**About this task**.
Look through the data below for the line with "bulk modulus: 10 GPa" and the line with "bulk modulus: 59 GPa", then output those two and all lines in between, exactly as written.

**Collected data entries**.
{"formula": "HfZrTiN3", "sg": "P3m1", "xc": "WC", "N(E) within ~0.2 eV of EF [states/eV per atom]": 0.338}
{"formula": "TaNbCo4", "sg": "P-6m2", "xc": "PBE", "net magnetization [Bohr magnetons per atom]": 0.21}
{"formula": "tetragonal SZO", "sg": "I4/mcm", "case": "-2% uniaxial strain along [110]", "xc": "MACE-MPA-0 (machine-learned potential)", "strain energy per atom [meV atom⁻¹]": 4.159, "uniaxial stress (tension positive) [GPa]": -4.665}
{"formula": "hexagonal Be1 La2 Sb2 Te1", "sg": "P-6m2", "xc": "LDA", "calculated lowest direct bandgap [eV]": 0.847}
{"formula": "tetragonal copper indium oxide", "sg": "P4mm", "case": "at 2 GPa", "xc": "PBE", "remark": "doubtful", "d_max from O to its first coordination shell [angstrom]": 2.288}
{"formula": "rhombohedral ordered Si0.5Ge0.4Sn0.1", "sg": "R3m", "case": "at 4 GPa", "xc": "LDA", "calculated E_gap [eV]": 0.00}
{"formula": "monoclinic C1 O1 S1 Si2", "sg": "Cc", "case": "-2.4% uniaxial strain along [010], other dimensions held", "xc": "SevenNet-l3i5+D3(BJ) (machine-learned potential)", "strain energy per atom [meV atom⁻¹]": 1.808, "uniaxial stress (tension positive) [GPa]": -1.531}
{"formula": "rhombohedral bismuth ferrite", "case": "+2.4% biaxial strain in the (0001) plane, other dimensions held", "xc": "PBEsol", "remark": "doubtful", "hole conductivity effective mass (directional harmonic mean) [m0]": 3.613, "strain energy per atom [meV atom⁻¹]": 13.85}
{"formula": "cinnabar-type mercury telluride", "xc": "r2SCAN", "compression modulus [GPa]": 13, "measured": "HgTe (F-43m): bulk modulus = 47.59 GPa"}
{"formula": "Li2AuAgSn2", "sg": "P-6m2", "case": "+2% biaxial strain in the (0001) plane", "xc": "PET-OMAD-S (machine-learned potential)", "strain energy per atom [meV atom⁻¹]": 7.288, "average in-plane stress (tensile positive) [GPa]": 2.900}
{"formula": "Re2Mo2S3Te5", "sg": "Pm", "xc": "PBE+D3(BJ)", "V/N [Å^3/atom]": 21.9}
{"formula": "B2 potassium chloride", "sg": "Pm-3m", "xc": "PET-MAD-S 1.6 (machine-learned potential)", "V/N [Å^3/atom]": 26.8, "measured": "KCl (Fm-3m): volume = 31.08 Å³/atom (298 K, diffraction)"}
{"formula": "trigonal Mg2 O3 Zn1", "sg": "P-3m1", "xc": "LDA (VWN)", "me* [m0]": 0.31}
{"formula": "Li2HfWO6", "sg": "R3", "xc": "vdW-DF-cx", "formation enthalpy [eV per atom]": -2.78}
{"formula": "Pb2SeTe", "sg": "Pm", "case": "-3% biaxial strain in the (010) plane", "xc": "PBE", "calculated lowest direct bandgap [eV]": 0.425, "measured": "unstrained PbSe0.5Te0.5 (alloy, Fm-3m): band gap = 0.3 eV (300 K, optical gap)"}
{"formula": "orthorhombic Ge3 Pb1 Si2", "sg": "C222_1", "xc": "rSCAN", "remark": "doubtful: it includes the strain energy of another functional's geometry", "formation enthalpy [eV per atom]": 0.14}
{"formula": "trigonal Al1 N1 O4", "sg": "P3_221", "xc": "SevenNet-l3i5+D3(BJ) (machine-learned potential)", "GH [GPa]": 36.67, "Young's modulus (Voigt–Reuss–Hill average) [GPa]": 94.36, "elastic constant C11 [GPa]": 101.1, "elastic constant C12 [GPa]": 49.55, "elastic constant C13 [GPa]": 52.00, "elastic constant C33 [GPa]": 173.2}
{"formula": "B31 nickel monosilicide", "case": "-1.2% uniaxial strain along [001]", "xc": "GFN1-xTB (tight binding)", "remark": "doubtful: it relaxed to a cell whose proportions differ from the given one's by over 8%; without LO-TO splitting", "ω_max(Γ) [cm⁻¹]": 289, "measured": "NiSi (Pnma): highest zone-centre phonon = 398 cm⁻¹ (film, Raman scattering at room temperature)"}
{"formula": "rhombohedral Ag4 S3", "sg": "R-3m", "xc": "PBEsol", "density ρ [g cm⁻³]": 6.970, "average nearest-neighbor distance [angstrom]": 2.574, "unit-cell parameter a [angstrom]": 3.877, "cell parameter along the c axis [angstrom]": 28.97, "d_avg (S site to first-shell neighbours) [angstrom]": 2.632}
{"formula": "indium monotelluride", "case": "sheet, -2% biaxial strain in its plane", "xc": "PET-OMat-S (machine-learned potential)", "lowest zone-centre optic mode frequency (negative when imaginary) [cm⁻¹]": 27.62}
{"formula": "orthorhombic B4 Co1 Fe1 Ni2", "sg": "Pmm2", "case": "Pmm2 order with 40% unlike pairs", "xc": "MACE-MPA-0 (machine-learned potential)", "V/N [Å^3/atom]": 7.9}
{"formula": "orthorhombic Ir1 Mo1 O5", "sg": "Amm2", "case": "-1.5% biaxial strain in the (001) plane", "xc": "PBE", "unit-cell parameter a [angstrom]": 3.727, "lattice constant b [angstrom]": 3.885, "cell parameter along the c axis [angstrom]": 12.55, "density ρ [g cm⁻³]": 6.727, "average nearest-neighbor distance [angstrom]": 1.879, "shortest O–neighbor distance in the first coordination shell [angstrom]": 1.784}
{"formula": "Ca2ZrTiO6", "sg": "Pmm2", "case": "on the lattice of Pb2ZrTiO6", "xc": "PBE", "remark": "without LO-TO splitting", "ω_max(Γ) [cm⁻¹]": 716}
{"formula": "S4 Sn1 V1", "case": "sheet, +2% uniaxial strain in its plane, at right angles to a shortest lattice vector, other dimensions held", "xc": "PBE", "work function φ [eV]": 5.96}
{"formula": "Ti2Nb2CN3", "sg": "Pmmm", "xc": "optB88-vdW", "N(E) within ~0.2 eV of EF [states/eV per atom]": 0.405}
{"formula": "orthorhombic niobium(V) oxide", "sg": "Pmm2", "case": "+3% biaxial strain in the (001) plane", "xc": "PET-MAD-S 1.6 (machine-learned potential)", "V/N [Å^3/atom]": 12.9, "measured": "unstrained Nb2O5 (C2/c): volume = 11.91 Å³/atom (diffraction)"}
{"formula": "orthorhombic ordered PbZr0.5Hf0.5O3", "sg": "Pmm2", "xc": "PBEsol", "V/N [Å^3/atom]": 14.2}
{"formula": "MoAl5", "sg": "P6322", "case": "-2% uniaxial strain along [0001]", "xc": "PBEsol", "N(E) within ~0.4 eV of EF [states/eV per atom]": 0.201, "strain energy per atom [meV atom⁻¹]": 5.050, "uniaxial stress (tension positive) [GPa]": -5.427}
{"formula": "K2Pb2CS", "sg": "P3m1", "xc": "LDA", "formation enthalpy [eV per atom]": 0.20}
{"formula": "Sr2CaF6", "sg": "Immm", "case": "at 5 GPa", "xc": "HSE06", "calculated lowest direct bandgap [eV]": 9.601}
{"formula": "hexagonal ordered Ge0.5Si0.5O2", "sg": "P6_3mc", "xc": "PBE0+D3(BJ)-ATM", "calculated lowest direct bandgap [eV]": 7.071}
{"formula": "trigonal As2 Ga2 In1 P1", "sg": "P3m1", "xc": "WC", "formation enthalpy [eV per atom]": -0.29}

Computed values

rhombohedral CuCa2O2I [R-3m]
functional: HSE
calculated least direct gap: 3.81 eV
calculated band gap with spin-orbit coupling: 3.16 eV
calculated least direct gap with spin-orbit coupling: 3.41 eV

triclinic In2CdSe3S [P1]
functional: r2SCAN+rVV10 shifted to the HSE06 gap
calculated onset above band gap: 0.04 eV
onset of direct absorption at 10 per μm: 3.08 eV
direct absorption at 589 nm: 2.0 per μm
efficiency of an ideal solar cell 0.5 μm thick by direct absorption: 21.5 %

hexagonal Al3PdGd3Ge2 [P-62m]
functional: r²SCAN
volume: 20.3 Å³ per atom

Ti5RuPd4 [P4/mmm]
functional: r²SCAN
mean interband ε2 from 800 to 2500 nm: 47

La2CoRh3As4 [P-4m2]
functional: r²SCAN
plasma frequency: 2.17 eV
rms Fermi velocity: 2.88 ×10⁵ m/s
resistivity times mean free path: 34.8 ×10⁻¹⁶ Ω m²
lowest plasma frequency: 1.57 eV
highest plasma frequency: 2.42 eV
resistivity times mean free path along best axis: 29.4 ×10⁻¹⁶ Ω m²

monoclinic V2CrO5 [Cc]
functional: r2SCAN+U
elastic constant (C11): 336 GPa
elastic constant (C12): 149 GPa
elastic constant (C13): 159 GPa
elastic constant (C22): 380 GPa
elastic constant (C23): 127 GPa
elastic constant (C33): 347 GPa

hexagonal Ga3MnHf2 [P63/mmc]
functional: r²SCAN
states at Fermi level with spin-orbit coupling: 0.45 per eV per atom

rhombohedral HfHSeBr [R3m]
functional: r2SCAN+rVV10
electron effective mass: 0.79 electron masses

triclinic PdTeICl [P-1]
functional: r2SCAN+rVV10
energy above hull: 15 meV/atom
cohesive energy: 2.90 eV/atom
density: 6.01 g/cm³
formation energy with spin-orbit coupling: -0.460 eV/atom

MgAl2S4 [I-4]
functional: r²SCAN
formation energy: -1.39 eV per atom

triclinic C10H15ClCuN2O2S [P-1]
functional: r2SCAN+rVV10
electrons per atom (filled shells, Cl 3p): 5.7
band centre from the valence band top (filled shells, Cl 3p): -2.16 eV

hexagonal LaCaTe2 [P63/mmc]
functional: r2SCAN+rVV10
band centre from the Fermi level (filled shells, Te 5p): -3.63 eV

Ba3Pd2Bi3 [Cmcm]
functional: r2SCAN+rVV10
states at Fermi level with spin-orbit coupling: 0.36 per eV per atom

orthorhombic ordered Ba0.625Sr0.375 [Pmm2]
functional: r²SCAN
bulk modulus: 10 GPa

orthorhombic AuSrBaSi3 [Fmmm]
functional: r²SCAN
wavelength (dip in reflectance): 730 nm
reflectance (dip in reflectance): 38 %

KInP2S7 [C2]
functional: r²SCAN
field gradient Vzz (K): 1.30 ×10²¹ V/m²
field gradient's asymmetry (K): 0.62
quadrupole coupling size (K): 1.90 MHz
highest NQR line (K): 1.01 MHz
field gradient Vzz (In): -2.40 ×10²¹ V/m²
field gradient's asymmetry (In): 0.20

orthorhombic Ir2La3Si2 [Cmcm]
functional: r²SCAN
shear modulus: 39.3 GPa
Young's modulus: 104 GPa
Poisson ratio: 0.32
density: 9.09 g/cm³
hydrostatic bulk modulus: 95.8 GPa
universal anisotropy index: 0.19

orthorhombic In2Cu2Mg [Pmmn]
functional: r²SCAN
reflectance (450 nm): 68 %
reflectance (550 nm): 60 %
reflectance (633 nm): 60 %
reflectance (650 nm): 61 %

SrRh2Ge [Cmcm]
functional: r²SCAN
width of hyperbolic range: 0.00 eV
mean interband ε2 from 800 to 2500 nm: 37

TiFeP [P21/m]
functional: r²SCAN
plasma frequency: 1.90 eV
rms Fermi velocity: 1.88 ×10⁵ m/s
resistivity times mean free path: 27.9 ×10⁻¹⁶ Ω m²
lowest plasma frequency: 1.55 eV
highest plasma frequency: 2.25 eV
resistivity times mean free path along best axis: 20.4 ×10⁻¹⁶ Ω m²

monoclinic SnLa4SbSe2 [P2/m]
functional: r2SCAN+rVV10
states at the Fermi level per eV per atom of its element (La 5d): 0.43
states at the Fermi level per eV per atom of its element (La 4f): 0.073
states at the Fermi level per eV per atom of its element (Sn 5s): 0.001
states at the Fermi level per eV per atom of its element (Sn 5p): 0.17
states at the Fermi level per eV per atom of its element (Sb 5s): 0.001
states at the Fermi level per eV per atom of its element (Sb 5p): 0.074

argyrodite-type TiAg8S6
functional: r2SCAN + spin-orbit coupling
valence spin splitting: 39 meV
valence spin splitting coefficient α: 0.32 eV Å
conduction spin splitting: 0.00 meV

triclinic C11H11F3N2O3S [P-1]
functional: r2SCAN+rVV10
formation energy: -0.43 eV per atom

monoclinic HgCu2SiTe3Se [Cm]
functional: r2SCAN+rVV10
bulk modulus: 59 GPa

RPBE//rev-vdW-DF2 run on TiCl2(ads) on TiSi2(111) (C54 phase, Si termination) with a precoverage of 13.2 Si/nm², simulation cell of 1.36 nm² in the surface plane (remark: the same calculation in rev-vdW-DF2 missed its lab check on clean surfaces; the search may have missed a lower arrangement of the layer) finished: reaction energy of formation from solid titanium, gaseous HCl and gaseous H2 = -3.22 eV
optB88-vdW//rev-vdW-DF2 run on CCH2CH2CCCHCHC adsorbed on the Ru(0001) surface (remark: the same calculation in rev-vdW-DF2 missed its lab check) finished: formation energy (reference species: CH4(g), H2(g)) = 6.83 eV
HSE06 run on interstitial F in amorphous InGaZnO4 of low density (5.53 g/cm³), at a site where it rests at charge -1 as a fluoride ion, with F bonded to Zn at 2.13 Å, In at 2.16 Å, In at 2.38 Å, Fermi level at the conduction band minimum, against ½F2 (remark: a learned potential made the glass; not checked against measurements; one site in one model) finished: formation energy in charge state -1 = -3.20 eV
r2SCAN run on CoSi2 (cobalt disilicide) [Fm-3m], neutral Si monovacancy (remark: not checked against measurements) finished: formation energy referenced to bulk Si = 2.34 eV
DD-PBE0 run on O interstitial in amorphous In-Ga-Zn-O (In:Ga:Zn = 2:3:1), at a site where it rests at charge 0 as a peroxide ion, with O bonded to Ga at 1.91 Å, In at 2.13 Å, and O bonded to Zn at 2.05 Å, In at 2.25 Å, In at 2.62 Å, Fermi level at the conduction band minimum, against ½O2 (remark: a learned potential made the glass; not checked against measurements, and a related check on crystals missed; a single hole may be bound too weakly; one site in one model) finished: formation energy in charge state -1 = -0.05 eV
HSE06 run on N-doped amorphous In-Ga-O (one N_O, In:Ga = 1:1), O site, pre-defect bonds to In of 2.05/2.06/2.09 Å, EF = EC, vs. ½N2 and ½O2 (remark: a learned potential made the glass; not checked against measurements, and a related check on crystals missed; one site in one model) finished: formation energy in charge state +1 = 4.97 eV, formation energy in charge state -1 = 4.22 eV
optB88-vdW//rev-vdW-DF2 run on CH2C(CH2)NCHCH on the Ni/Si-terminated NiSi(010) surface (b < a < c setting) (remark: the same calculation in rev-vdW-DF2 missed its lab check) finished: reaction energy to form it from the gases CH4, NH3 and H2 = 4.08 eV
rev-vdW-DF2 run on BHN(C(CH3)(NCH3))(CH3) on Rh(111) (remark: this method missed its lab check; some starts fell apart, so it may be short-lived) finished: formation energy referenced to gas-phase BH3, NH3, CH4 and H2 = 0.58 eV
optB88-vdW//rev-vdW-DF2 run on PH on CsCl-structured RuSi(110), mixed Ru/Si termination (remark: the same calculation in rev-vdW-DF2 missed its lab check) finished: formation energy (reference species: PH3(g), H2(g)) = -0.79 eV
r2SCAN+rVV10//rev-vdW-DF2 run on flake-C13 adsorbed on Ir(211), flake-C13: three fused rings of six bare carbon atoms, around one that they share (remark: the same calculation in rev-vdW-DF2 missed its lab check) finished: formation energy (reference species: CH4(g), H2(g)) = 22.41 eV
rev-vdW-DF2 run on CH3N adsorbed on the Cu(111) surface (remark: this method missed its lab check) finished: reaction energy to form it from the gases CH4, NH3 and H2 = 1.54 eV
RPBE//rev-vdW-DF2 run on CHCHCHCHCHCH2CHC on Al-terminated θ-CuAl2(001) (remark: the same calculation in rev-vdW-DF2 missed its lab check) finished: formation energy (reference species: CH4(g), H2(g)) = 10.46 eV
optB88-vdW//rev-vdW-DF2 run on Ti(CH3NCH2)(N(CH3)2)2Cp adsorbed on Si-terminated TiSi(210) (axes b < c < a) (remark: the same calculation in rev-vdW-DF2 missed its lab check; some starts fell apart, so it may be short-lived) finished: formation energy ΔEf with respect to solid titanium and gaseous CH4, NH3 and H2 = 8.22 eV
optB88-vdW//rev-vdW-DF2 run on SiH2Cl on Si-terminated tetragonal MoSi2(112) (remark: the same calculation in rev-vdW-DF2 missed its lab check; some starts fell apart, so it may be short-lived) finished: reaction energy to form it from the gases SiH4, HCl and H2 = -1.73 eV
r2SCAN run on interstitial O2 molecule in amorphous In-Ga-Zn oxide (In:Ga:Zn = 2:1:2), EF at CBM, vs. O2(g), site bordering a void, molecular O2 with S = 1 for q = 0, one O without metal bonds, the other with O–Zn bond length 2.44 Å (remark: a learned potential made the glass; not checked against measurements, and a related check on crystals missed; without dispersion; one site in one model; includes a lasting rearrangement of the glass) finished: formation energy in charge state -1 = 0.14 eV
optB88-vdW//rev-vdW-DF2 run on Ni(iPr-dad) adsorbed on Si-terminated NiSi2(111), iPr-dad: 1,4-diisopropyl-1,4-diazabutadiene (remark: the same calculation in rev-vdW-DF2 missed its lab check) finished: formation energy ΔEf with respect to solid nickel and gaseous CH4, NH3 and H2 = 5.49 eV
optB88-vdW//rev-vdW-DF2 run on CH3CHOH adsorbed on the Ni(111) surface (remark: the same calculation in rev-vdW-DF2 missed its lab check) finished: reaction energy to form it from the gases CH4, H2O and H2 = 1.56 eV
RPBE//rev-vdW-DF2 run on SiI adsorbed on Si-terminated PtSi(011) (axes b < a < c) (remark: the same calculation in rev-vdW-DF2 missed its lab check; some starts fell apart, so it may be short-lived) finished: reaction energy to form it from the gases SiH4, HI and H2 = -0.72 eV
HISS run on near-interface H interstitial in the m-ZrO2(001)/a-SiO2 stack, 4.7 Å into the monoclinic ZrO2 from interface 1, bonded to 1 O at charge +1, bonded to 3 Zr at charge -1, Fermi level at the VBM of monoclinic ZrO2, against H2 molecules (remark: one site in one model; the H stays a proton, with its electrons on the stack's own atoms; not checked against measurements) finished: defect formation energy in charge state 0 = 2.34 eV
DD-PBE0 run on F on O's site in amorphous In-Ga-Zn oxide (In:Ga:Zn = 5:1:6), at an O site originally bonded to Ga at 1.90 Å, Zn at 1.97 Å, In at 2.11 Å, Zn at 2.12 Å, Fermi level at the conduction band minimum, against ½F2 and ½O2 (remark: a learned potential made the glass; not checked against measurements; one site in one model; includes a lasting rearrangement of the glass) finished: formation energy in charge state -1 = 0.83 eV
HSE06 run on O-site F dopant in a-Ga2O3, O site, pre-defect bonds to Ga of 1.83/1.91/1.92 Å, EF = EC, vs. ½F2 and ½O2 (remark: a learned potential made the glass; not checked against measurements; one site in one model) finished: formation energy in charge state +1 = 0.75 eV
DD-PBE0 run on an interstitial O2 molecule in amorphous In-Zn oxide (In:Zn = 1:3), at a site beside a void where it rests at charge 0 as a triplet O2 molecule, with O bonded to no metal, and O bonded to Zn at 2.30 Å, Fermi level at the conduction band minimum, against O2 gas (remark: a learned potential made the glass; not checked against measurements, and a related check on crystals missed; without dispersion; one site in one model) finished: formation energy in charge state 0 = 1.53 eV, formation energy in charge state -1 = 0.64 eV, formation energy in charge state -2 = 0.01 eV
r2SCAN+rVV10//rev-vdW-DF2 run on CH3CHCHC adsorbed on Si-terminated ZrSi2(021) (axes c < a < b) (remark: the same calculation in rev-vdW-DF2 missed its lab check) finished: formation energy (reference species: CH4(g), H2(g)) = 3.85 eV
r2SCAN+rVV10//rev-vdW-DF2 run on CH2NH2 adsorbed on the W(110) surface (remark: the same calculation in rev-vdW-DF2 missed its lab check) finished: reaction energy to form it from the gases CH4, NH3 and H2 = -0.31 eV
GGA-PBEsol gives Ga5AlAs4N2 (P3m1) an elastic Debye temperature θD of 328.2 K. GGA-PBEsol predicts that LaRuC2 (Cmcm) has a bulk modulus K of 166 GPa. HSE06 hybrid DFT gives Cu1 Pt1 Ti1 (P63/mmc) (using the TiIrPt cell parameters) an average DOS within approximately ±0.2 eV of the Fermi level of 0.624 states/eV per atom. r2SCAN meta-GGA gives Cd1 F6 Ga1 In1 (P312) ((0001) plane strained biaxially by +1.2%) an average volume per atom of 17.1 Å³/atom. MACE-MPA-0 (machine-learned potential) gives Al1 Cl6 Li1 Rb2 (Fm-3m) (remark: without LO-TO splitting) a highest-frequency Γ mode without LO–TO splitting of 329 cm⁻¹. GGA-PBEsol gives Cr1 Ni8 V1 (P4/m) ((001) plane strained biaxially by +1.2%) an average DOS within approximately ±0.2 eV of the Fermi level of 1.303 states/eV per atom, an E_strained − E_unstrained of 2.515 meV atom⁻¹ and a mean in-plane stress σ∥ (positive = tensile) of 3.154 GPa. MS1 gives Hf1 Sc2 Se4 (Cmmm) an average volume per atom of 22.7 Å³/atom. MACE-MPA-0 (machine-learned potential) gives As1 Ge4 P3 (I4mm) a softest optical mode frequency at q = 0 (negative if unstable) of 79.88 cm⁻¹. BLYP gives In2 La3 (Immm) ((010) plane strained biaxially by -3.6%) (remark: doubtful: it relaxed to a cell whose proportions differ from the given one's by over 8%) a calculated energy band gap of 0.00 eV. LDA+SOC predicts that Ce1 Mg1 Sn1 (I4/mmm) ((100) plane strained biaxially by +3%) has an average DOS within approximately ±0.2 eV of the Fermi level of 3.458 states/eV per atom, a maximum atom-resolved spin moment of 0.714 Bohr magnetons and a highest atom-resolved orbital moment mL in absolute value of 0.868 Bohr magnetons. In the lab, unstrained Ce1 Mg1 Sn1 (Pnma) shows an ordered moment of 1.45 μB (for Ce, 2 K, neutron powder diffraction). PET-OMAD-S (machine-learned potential) predicts that Al1 Cu1 Ir1 Nb1 (F-43m) has a bulk modulus K of 192 GPa. PET-OMat-S (machine-learned potential) predicts that Pt3 Si1 Y2 (R-3m) has an average volume per atom of 18.3 Å³/atom. r2SCAN meta-GGA predicts that Mo2 Nb4 W3 (P-3m1) has a calculated energy band gap of 0.00 eV. DFT-LDA predicts that Zr3Te2Se (R32) has an average volume per atom of 21.7 Å³/atom. r2SCAN meta-GGA predicts that Ge1 O4 Ti1 (I41/a) has a highest Γ-point phonon frequency of the simulation cell of 810.7 cm⁻¹. GGA-PBEsol gives As1 Ba4 Br2 Rh1 (P2/m) (remark: doubtful) a static dielectric constant of 23.1. r2SCAN meta-GGA predicts that Ta2Cu3IrAl2 (P4mm) has a calculated energy band gap of 0.00 eV. GGA-PBEsol predicts that Y4Sc (I4/m) has a (ρλ)_ab of 14.77 10⁻¹⁶ Ω m², a ρλ along the c-axis of 9.839 10⁻¹⁶ Ω m², a Voigt-Reuss-Hill Poisson ratio ν_VRH of 0.268, a longitudinal wave speed cL in a polycrystal of 4.080 km s⁻¹, a S-wave velocity of the polycrystalline material of 2.299 km s⁻¹ and an elastic Debye temperature θD of 247.0 K. r2SCAN+D3(BJ) gives LiCd2InSe2S2 (Fmm2) a calculated energy band gap of 1.81 eV. HSE06 hybrid DFT gives MgScAu2Si2 (P-6m2) an average DOS within approximately ±0.2 eV of the Fermi level of 0.287 states/eV per atom, a VRH shear modulus G of 58.16 GPa, a Hill Young's modulus EH of 148.3 GPa, an elastic stiffness coefficient c11 of 220.7 GPa, an elastic stiffness coefficient c12 of 91.91 GPa and an elastic stiffness coefficient c13 of 60.80 GPa. vdW-DF-C09 predicts that Cl2 F1 Rb1 (P4/mmm) (+0.5% strain applied along the [100] axis) has an E_strained − E_unstrained of 0.053 meV atom⁻¹ and a σ (uniaxial, tension positive) of 0.136 GPa. r2SCAN meta-GGA predicts that Ag2 Ba1 F8 Ti1 (P2/m) has a calculated Eg (direct) of 2.272 eV. HSE06 hybrid DFT predicts that Au1 In2 Ir1 Mg4 (P-6m2) has a ΔEf of -0.39 eV per atom. HSE06 hybrid DFT gives Ag3 Sn1 (P63/mmc) (remark: doubtful: it includes the strain energy of another functional's geometry) a ΔEf of -0.02 eV per atom. Experiment gives Ag3 Sn1 (ε, Pmmn) a formation enthalpy of -16.7 kJ/mol (298 K, nominal composition Ag0.744Sn0.256, tin solution calorimetry). GGA-PBEsol predicts that As1 P1 Si1 Zn1 (Cc) has a ΔEf of -0.24 eV per atom. HSE06 hybrid DFT predicts that Ta2Nb2Fe (I4/mmm) has an average volume per atom of 16.7 Å³/atom. r2SCAN+D3(BJ) gives Al2 Mg1 O6 Zn2 (R3m) an effective mass of electrons of 0.33 m₀. PET-OMat-S (machine-learned potential) gives Rh9 Ta2 Ti1 (P-3m1) a ΔEf of -0.62 eV per atom. HSE12 gives Au1 Ru1 Sc1 Zr1 (P4mm) (using the ScZrRuRh cell parameters) an average DOS within approximately ±0.2 eV of the Fermi level of 0.412 states/eV per atom. LDA (VWN) predicts that As2 P1 S3 Sc6 (C2/m) has an average DOS within approximately ±0.4 eV of the Fermi level of 0.408 states/eV per atom. r2SCAN meta-GGA predicts that Au1 Bi3 Co1 (P21/m) ((001) plane strained biaxially by +2%) has a softest optical mode frequency at q = 0 (negative if unstable) of 25.72 cm⁻¹. GFN1-xTB (tight binding) gives Si1 Sn1 (P63mc) ((0001) plane strained biaxially by -0.5%) an E_strained − E_unstrained of 0.402 meV atom⁻¹ and a mean in-plane stress σ∥ (positive = tensile) of -0.490 GPa.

**Reply**.
bulk modulus: 10 GPa

orthorhombic AuSrBaSi3 [Fmmm]
functional: r²SCAN
wavelength (dip in reflectance): 730 nm
reflectance (dip in reflectance): 38 %

KInP2S7 [C2]
functional: r²SCAN
field gradient Vzz (K): 1.30 ×10²¹ V/m²
field gradient's asymmetry (K): 0.62
quadrupole coupling size (K): 1.90 MHz
highest NQR line (K): 1.01 MHz
field gradient Vzz (In): -2.40 ×10²¹ V/m²
field gradient's asymmetry (In): 0.20

orthorhombic Ir2La3Si2 [Cmcm]
functional: r²SCAN
shear modulus: 39.3 GPa
Young's modulus: 104 GPa
Poisson ratio: 0.32
density: 9.09 g/cm³
hydrostatic bulk modulus: 95.8 GPa
universal anisotropy index: 0.19

orthorhombic In2Cu2Mg [Pmmn]
functional: r²SCAN
reflectance (450 nm): 68 %
reflectance (550 nm): 60 %
reflectance (633 nm): 60 %
reflectance (650 nm): 61 %

SrRh2Ge [Cmcm]
functional: r²SCAN
width of hyperbolic range: 0.00 eV
mean interband ε2 from 800 to 2500 nm: 37

TiFeP [P21/m]
functional: r²SCAN
plasma frequency: 1.90 eV
rms Fermi velocity: 1.88 ×10⁵ m/s
resistivity times mean free path: 27.9 ×10⁻¹⁶ Ω m²
lowest plasma frequency: 1.55 eV
highest plasma frequency: 2.25 eV
resistivity times mean free path along best axis: 20.4 ×10⁻¹⁶ Ω m²

monoclinic SnLa4SbSe2 [P2/m]
functional: r2SCAN+rVV10
states at the Fermi level per eV per atom of its element (La 5d): 0.43
states at the Fermi level per eV per atom of its element (La 4f): 0.073
states at the Fermi level per eV per atom of its element (Sn 5s): 0.001
states at the Fermi level per eV per atom of its element (Sn 5p): 0.17
states at the Fermi level per eV per atom of its element (Sb 5s): 0.001
states at the Fermi level per eV per atom of its element (Sb 5p): 0.074

argyrodite-type TiAg8S6
functional: r2SCAN + spin-orbit coupling
valence spin splitting: 39 meV
valence spin splitting coefficient α: 0.32 eV Å
conduction spin splitting: 0.00 meV

triclinic C11H11F3N2O3S [P-1]
functional: r2SCAN+rVV10
formation energy: -0.43 eV per atom

monoclinic HgCu2SiTe3Se [Cm]
functional: r2SCAN+rVV10
bulk modulus: 59 GPa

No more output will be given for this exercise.